Face Crop - AI YouTube Shorts Generator

The Face Crop component converts horizontal videos to vertical 9:16 format with intelligent face-centered or motion-tracked cropping.

Functions

crop_to_vertical

Crops a video to vertical 9:16 aspect ratio with intelligent face detection or motion tracking.

crop_to_vertical(input_video_path: str, output_video_path: str) -> None

input_video_path

str

required

Path to the input video file to crop

output_video_path

str

required

Path where the cropped vertical video will be saved

Cropping Modes

The function automatically detects the best cropping strategy:

Face Detection Mode
Motion Tracking Mode

When: A face is detected in the first 30 framesBehavior:

Analyzes first 30 frames to detect faces
Uses median face position for stability
Applies 60px right offset to prevent cutoff
Uses static crop position (no tracking)
Best for: Talking head videos, interviews, vlogs

# Face detected - using face-centered crop
avg_face_x = int(sorted(face_positions)[len(face_positions) // 2])
avg_face_x += 60  # Offset to prevent right-side cutoff
x_start = max(0, min(avg_face_x - vertical_width // 2, 
                     original_width - vertical_width))

When: No face detected (likely screen recording)Behavior:

Scales video to show 67% of original width
Tracks motion using optical flow (Farneback algorithm)

Actions to take:
**A)** Which four behaviors does the Face Crop page list for the case when a face is detected in the first 30 frames?
**B)** According to the Face Crop page, what percentage of the original width does the scaled video show when no face is detected?

Information:

Calculated properties

magnesium arsenide Mg<sub>3</sub>As<sub>2</sub> (Pn-3m, cubic), (001) in-plane biaxial strain of +2.4% by LDA → E<sub>strained</sub> − E<sub>unstrained</sub> 8.549 meV per atom, average in-plane stress (tensile positive) 2.453 GPa
defect chalcopyrite HgAl2Se4 (I-4), -1.5% biaxial strain in the (110) plane by MACE-MPA-0 (machine-learned potential) → E<sub>strained</sub> − E<sub>unstrained</sub> 2.774 meV per atom, average in-plane stress (tensile positive) -1.102 GPa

According to r²SCAN, NbMoRhAl (space group No. 99) has a ΔEf of -0.4 eV/atom.
At the SOGGA level, HfSn4S6Se4 (space group No. 156) (remark: doubtful: it includes the strain energy of another functional's geometry) shows a ΔEf of -0.6 eV/atom.
At the HSE level, BaSr2Pb3S6 (space group C2/m) shows a ΔEf of -1.4 eV/atom.
At the HSE level, LaAgMoWO8 (space group No. 82) shows a ΔEf of -2.2 eV/atom.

Calculated properties

MgHfAs2 (#12) by DFT (PBEsol) -> electronic density of states near the Fermi level (within about 0.4 eV) 0.205 states/eV per atom
In6BiSbTe4 (#12) by DFT (PBEsol) -> electronic density of states near the Fermi level (within about 0.4 eV) 0.360 states/eV per atom
NbSnPt2Se8 (#10) by rVV10 -> electronic density of states near the Fermi level (within about 0.4 eV) 0.363 states/eV per atom, Hill-averaged shear modulus G_H 20.39 GPa, modulus of elasticity (Hill average) 52.69 GPa, Poisson's ratio ν_H in the Hill approximation 0.292
Hf2ZrTi3N6 (#12), +1.6% uniaxial strain along [100] by MS1 -> electronic density of states near the Fermi level (within about 0.4 eV) 0.382 states/eV per atom, strain energy E_s 3.084 meV atom⁻¹, stress along the uniaxial loading direction (positive for tension) 5.919 GPa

Crystal & Symmetry & Theory & Result \\
\hline
monoclinic CaGe2NbO7 & C2, No. 5 & r2SCAN & electron effective mass m_n* (density of states) 7.8 m0; effective density of states for electrons at T = 300 K 5.4e+20 per cm³; energy offset of the next same-spin conduction band 0.08 eV; energy distance to the bottom of the conduction band of opposite spin 0.36 eV; hole effective mass 13 m0; m_h* (DOS) 11 m0 \\
LaYS2F2 & P4mm & r2SCAN & electron effective mass m_n* (density of states) 0.51 m0; effective density of states for electrons at T = 300 K 9.1e+18 per cm³; E_CB2 − E_CB1 1.41 eV; hole effective mass 1.4 m0; m_h* (DOS) 3.3 m0; VB effective density of states at 300 K 1.5e+20 per cm³ \\
CsRb2K3F6 & C2/m & r2SCAN & electron effective mass m_n* (density of states) 0.50 m0; effective density of states for electrons at T = 300 K 8.8e+18 per cm³; E_CB2 − E_CB1 0.90 eV; hole effective mass 7.8 m0; m_h* (DOS) 10 m0; VB effective density of states at 300 K 8.1e+20 per cm³ \\
orthorhombic MnScInSe3 (manganese scandium indium selenide) & Cmcm, No. 63 & r²SCAN+rVV10 & electron effective mass m_n* (density of states) 2.9 m0; effective density of states for electrons at T = 300 K 1.2e+20 per cm³; energy offset of the next same-spin conduction band 0.00 eV; hole effective mass 0.72 m0; m_h* (DOS) 1.1 m0; VB effective density of states at 300 K 2.9e+19 per cm³ \\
Simulation summary

HgAsP (R3m) was studied in DFT-HSE06, where its computed band gap equals 0.87 eV.
Ti4Zn5 (I4/mmm) was studied in DFT-r2SCAN, where its computed band gap equals 0.00 eV.
YWN3 (P21/m) was studied in GW (G₀W₀@r²SCAN), where its computed band gap equals 2.51 eV.
sulphur (P3121) was studied in r²SCAN+rVV10, where its computed band gap equals 2.12 eV. Measurements on S (native sulfur, Fddd) find a band gap of 2.6 eV (approximate).
Within DFT-HSE06, Gd3Te2Se2 (C2/m) is found to have a computed band gap of 0.00 eV.
Rb3SrCe2O6 (C2/m) was studied in r²SCAN+U, where its computed band gap equals 0.00 eV.
Within r²SCAN+rVV10, NaTl2InBr4 (P2/m) is found to have a computed band gap of 1.54 eV.
LiMgPdSb (F-43m) was studied in DFT-HSE06, where its computed band gap equals 0.00 eV.
NaPb (I41/acd) was studied in DFT-HSE06, where its computed band gap equals 0.27 eV.
Ti2Fe2Ru2GaAl (P-4m2) was studied in DFT-r2SCAN, where its computed band gap equals 0.00 eV.
Within DFT-HSE06, RhIrBr6 (C2) is found to have a computed band gap of 2.32 eV.
YScPtAu (F-43m) was studied in DFT-r2SCAN, where its computed band gap equals 0.00 eV.
MgNbRhZn (F-43m) was studied in DFT-HSE06, where its computed band gap equals 0.00 eV.
Within DFT-r2SCAN, Ta4CoP (I422) is found to have a computed band gap of 0.00 eV.
Within DFT-HSE06, Cs4Ge(P2S6)2 (C2/c) is found to have a computed band gap of 3.19 eV. Experimentally, Cs4Ge(P2S6)2 (monoclinic) has a band gap of 3.1 eV.
K2IrBr4F2 (C2/m) was studied in r²SCAN+rVV10, where its computed band gap equals 0.36 eV.
Within DFT-HSE06, C28H26FeN4O18 (P-1) is found to have a computed band gap of 0.00 eV.
Within DFT-r2SCAN, CeTh3O8 (Pm-3m) is found to have a computed band gap of 2.13 eV.
Ba2MnPtO6 (P-3m1) was studied in DFT-HSE06, where its computed band gap equals 3.54 eV.
Within DFT-HSE06, SrNi2TeO6 (R3) is found to have a computed band gap of 3.64 eV.
Within DFT-HSE06, BaLa2ZnS5 (I4/mcm) is found to have a computed band gap of 2.33 eV.
TlNpO3 (P4/mbm) was studied in DFT-HSE06, where its computed band gap equals 2.44 eV.
Within DFT-HSE06, Na2ThSnSe4 (P2/m) is found to have a computed band gap of 1.54 eV.
Within r²SCAN+U, Sr9Co2Mn5O21 (C2/c) is found to have a computed band gap of 2.51 eV.
Within DFT-HSE06, C8H15F6N2P (P21/m) is found to have a computed band gap of 6.40 eV.
Sr3CaV4O12 (P2/m) was studied in DFT-HSE06, where its computed band gap equals 1.51 eV.
K2LiCrH6 (P-3m1) was studied in DFT-HSE06, where its computed band gap equals 4.76 eV.
SrMgAg4Ga2 (R-3m) was studied in DFT-r2SCAN, where its computed band gap equals 0.00 eV.
Within DFT-HSE06, RaNiO2 (Cmcm) is found to have a computed band gap of 2.67 eV.
Within DFT-HSE06, CaVO2 (R-3m) is found to have a computed band gap of 3.30 eV.
Within DFT-HSE06, Sr2BiSnS5 (Cmc21) is found to have a computed band gap of 0.00 eV.
half-Heusler TiRhSb was studied in GW (G₀W₀@r²SCAN), where its computed band gap equals 1.13 eV.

Computed values

OFR2 run on trigonal GaPtLaO6 (P312) finished: volume per atom = 13.2 Å^3/atom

1. AgInO6Si2 (C2/c, #15): HSE06 hybrid DFT net magnetic moment 0.00 μB/atom
2. MgPt2Al2 (P-3m1): r2SCAN meta-GGA formation energy -0.97 eV/atom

DFT results

r2SCAN predicts that Ge2ZrTiO6 (#225) has a volume of 12.6 Å³ per atom.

When the (10-10) surface of Nb2CN in R-3m (4.5 Å film) is calculated with r2SCAN meta-GGA, the density of states within about 0.2 eV of the Fermi level is 0.589 states/eV per atom.
We ran SevenNet-0 (machine-learned potential) on the (110) surface of AgAlCdSc in F-43m (4.7 Å slab) and found that its surface energy is 0.93 J/m2.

Q: What does WC give for the (100) surface of NbW [Cmmm] (9.6 Å film)?
A: The average DOS within approximately ±0.2 eV of the Fermi level is 1.249 states/eV per atom.

Q: What does DFT (PBEsol) give for rhombohedral GaInS2 [R3m, rhombohedral] (remark: doubtful: it includes the strain energy of another functional's geometry)?
A: The formation enthalpy is -0.58 eV/atom.

Task: estimate the DFT (PBEsol) result for WTeCrMoO12 [P4].
Answer: mean atomic volume 12.6 A^3/atom

Q: What does r2SCAN meta-GGA give for the (010) facet of monoclinic Sn2Si3C2Ge3 [Cm, monoclinic] (thickness t = 3.8 Å)?
A: The ionization potential is 4.97 eV.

1. AuSbS (P2₁3): r²SCAN formation energy -0.1 eV atom⁻¹
2. Na₃Ca₂ReO₆ (C2/m): r²SCAN formation energy -2.3 eV atom⁻¹
3. Rb2YAcO4 (P2/m): r²SCAN formation energy -2.8 eV atom⁻¹
4. Tl2NiPt3Se6 (P-3m1): r²SCAN formation energy -0.5 eV atom⁻¹
5. YMg₃Pt₂ (C2/m): r²SCAN formation energy -0.8 eV atom⁻¹
6. Fe4Rh5Ir4 (I4/m): r²SCAN formation energy -0.1 eV atom⁻¹
7. RbNa2In3I6 (C2/m): r2SCAN+rVV10 formation energy -1.0 eV atom⁻¹
8. Ag₄RhF₇ (C2/m): r²SCAN formation energy -1.3 eV atom⁻¹
9. Er₂OBr₃ (C2/m): r2SCAN+rVV10 formation energy -2.6 eV atom⁻¹
10. C₁₂H₁₂N₁₀NiO₄S₂ (P-1): r2SCAN+rVV10 formation energy -0.2 eV atom⁻¹
11. Y4P2Te (R-3m): r2SCAN+rVV10 formation energy -1.5 eV atom⁻¹
12. La₄NSe₂S (P2/m): r2SCAN+rVV10 formation energy -2.1 eV atom⁻¹
13. LaPt2Al2 (P4/nmm): r²SCAN formation energy -1.2 eV atom⁻¹
14. MgSnVF₆ (P-31c): r2SCAN+U formation energy -3.0 eV atom⁻¹
15. Fr4PuO5 (I4): r2SCAN+rVV10 formation energy -2.1 eV atom⁻¹
16. Y₂RhTe (R3m): r2SCAN+rVV10 formation energy -1.1 eV atom⁻¹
First-principles data

At the LDA level, ordered SnS₀.₂₅Se₁.₅Te₀.₂₅ (#156) (+4.5% uniaxial strain along [11-20]) shows a density of electronic states g(E) within roughly 0.4 eV on either side of the Fermi level of 0.180 states/eV per atom.

At the r²SCAN level, cubic perovskite AgNiF3 (Pm-3m) (remark: doubtful) shows a hole effective mass (harmonic mean over directions) of 8.273 m_e.

According to MACE-MPA-0 (machine-learned potential), Ca5In4Sn (P4/mmm) has a volume of 28.9 Å³/atom.

At the HSE06 level, RaAgSCl (#129) shows an E_form of -1.50 eV per atom.

At the GFN1-xTB (tight binding) level, AlB₃As₄ (#160) (+3% uniaxial strain along [1-100]) shows a density of electronic states g(E) within roughly 0.2 eV on either side of the Fermi level of 0.036 states/eV per atom, an E_strained − E_unstrained of 7.905 meV per atom and a uniaxial stress σ (positive in tension) of 5.637 GPa.

At the LDA level, Y₃GeC (#221) shows a density of electronic states g(E) within roughly 0.2 eV on either side of the Fermi level of 0.433 states/eV per atom.

At the HSE06+D3(BJ) level, CH₃Br (#14) shows a calculated band gap of 5.63 eV.

At the GGA-PBEsol level, B20 CoSi (P213) shows a bulk modulus B_0 of 241 GPa. In the lab, it shows a bulk modulus of 207 GPa.

According to DD-r2SCANH, YVO₄ (yttrium orthovanadate) (#141) has a calculated direct band gap of 5.338 eV. When it is measured, the optical gap is 4.0 eV (absorption edge, approximate).

At the LDA level, CaNiBr₆ (#148) (remark: doubtful: the gap is so narrow that the bands may be inverted) shows a CBM effective mass of 1.98 m_e.

At the GGA-PBEsol level, SrAuAl2Ge (I4mm) shows a density of electronic states g(E) within roughly 0.2 eV on either side of the Fermi level of 0.251 states/eV per atom.

According to HSE06+D3(BJ), C₅₀H₅₆F₄N₄S₂ (#2) (remark: doubtful) has a hole effective mass (harmonic mean over directions) of 3.552 m_e.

optPBE-vdW predicts that trigonal LaZrNi2Ge2 in No. 164 has a density of states N(E) averaged over approximately EF ± 0.2 eV of 0.618 states/eV per atom. LDA predicts that cubic BiTe in No. 225 (in the InTe lattice) has a density of states N(E) averaged over approximately EF ± 0.2 eV of 0.624 states/eV per atom and an average Fermi velocity of 14.28 10⁵ m/s.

When Rb3Mn4F12 (No. 47) is calculated with DFT (r2SCAN), the average volume per atom is 14.9 A^3/atom.

When YMgCo4 (F-43m) is calculated with DFT (r2SCAN), the average volume per atom is 14.4 A^3/atom.

We ran DFT (r2SCAN) on Si(CN2)2 (Pn-3m) and found that its average volume per atom is 20.9 A^3/atom.

We ran r²SCAN+U+rVV10 on MnV3(OH)12 (No. 1) and found that its average volume per atom is 7.5 A^3/atom.

When lithium metaphosphate (LiPO3) (No. 60) is calculated with hybrid DFT (HSE06), the average volume per atom is 11.3 A^3/atom. When LiPO3 (P21/c) is measured, the volume is 11.91 Å³/atom (diffraction).

When Ba2LuBeO3(BO3) (R3m) is calculated with DFT (r2SCAN), the average volume per atom is 13.8 A^3/atom.

We ran DFT (PBE) on ErIr3B (No. 221) and found that its average volume per atom is 14.9 A^3/atom.

We ran DFT (r2SCAN) on LiBeB2C2 (No. 194) and found that its average volume per atom is 7.0 A^3/atom.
Calculated properties

[rev-vdW-DF2//r²SCAN+rVV10] Si(111):H with one H per top Si, etch step (*Si)3SiBr + Br(g) → (*Si)2SiBr2 + *Si• (Br• breaking the Si-Si back bond), A = 1.15 nm² per surface cell (remark: r2SCAN+rVV10 missed its lab check on barriers; a barrierless path may exist; its electronic state is in doubt; semilocal DFT tends to lower or remove radicals' barriers; the etchant has already bound at the start; the saddle covers only part of the step; the saddle may be that of another motion): activation barrier in the reverse direction = -0.02 eV
[DFT-HSE06] CuAu-ordered GaAlAs2 [P-4m2, tetragonal], Ir-on-Al substitution, atomically ordered alloy, each species in equilibrium with its pure elemental phase (remark: a hybrid suits this metal reservoir poorly; not checked against measurements): formation energy in the +2 charge state with the Fermi level at the valence band maximum = 1.87 eV, formation energy in the -1 charge state with the Fermi level at the valence band maximum = 3.80 eV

Answers for the tasks:
**A)**
- Analyzes first 30 frames to detect faces
- Uses median face position for stability
- Applies 60px right offset to prevent cutoff
- Uses static crop position (no tracking)

**B)** 67%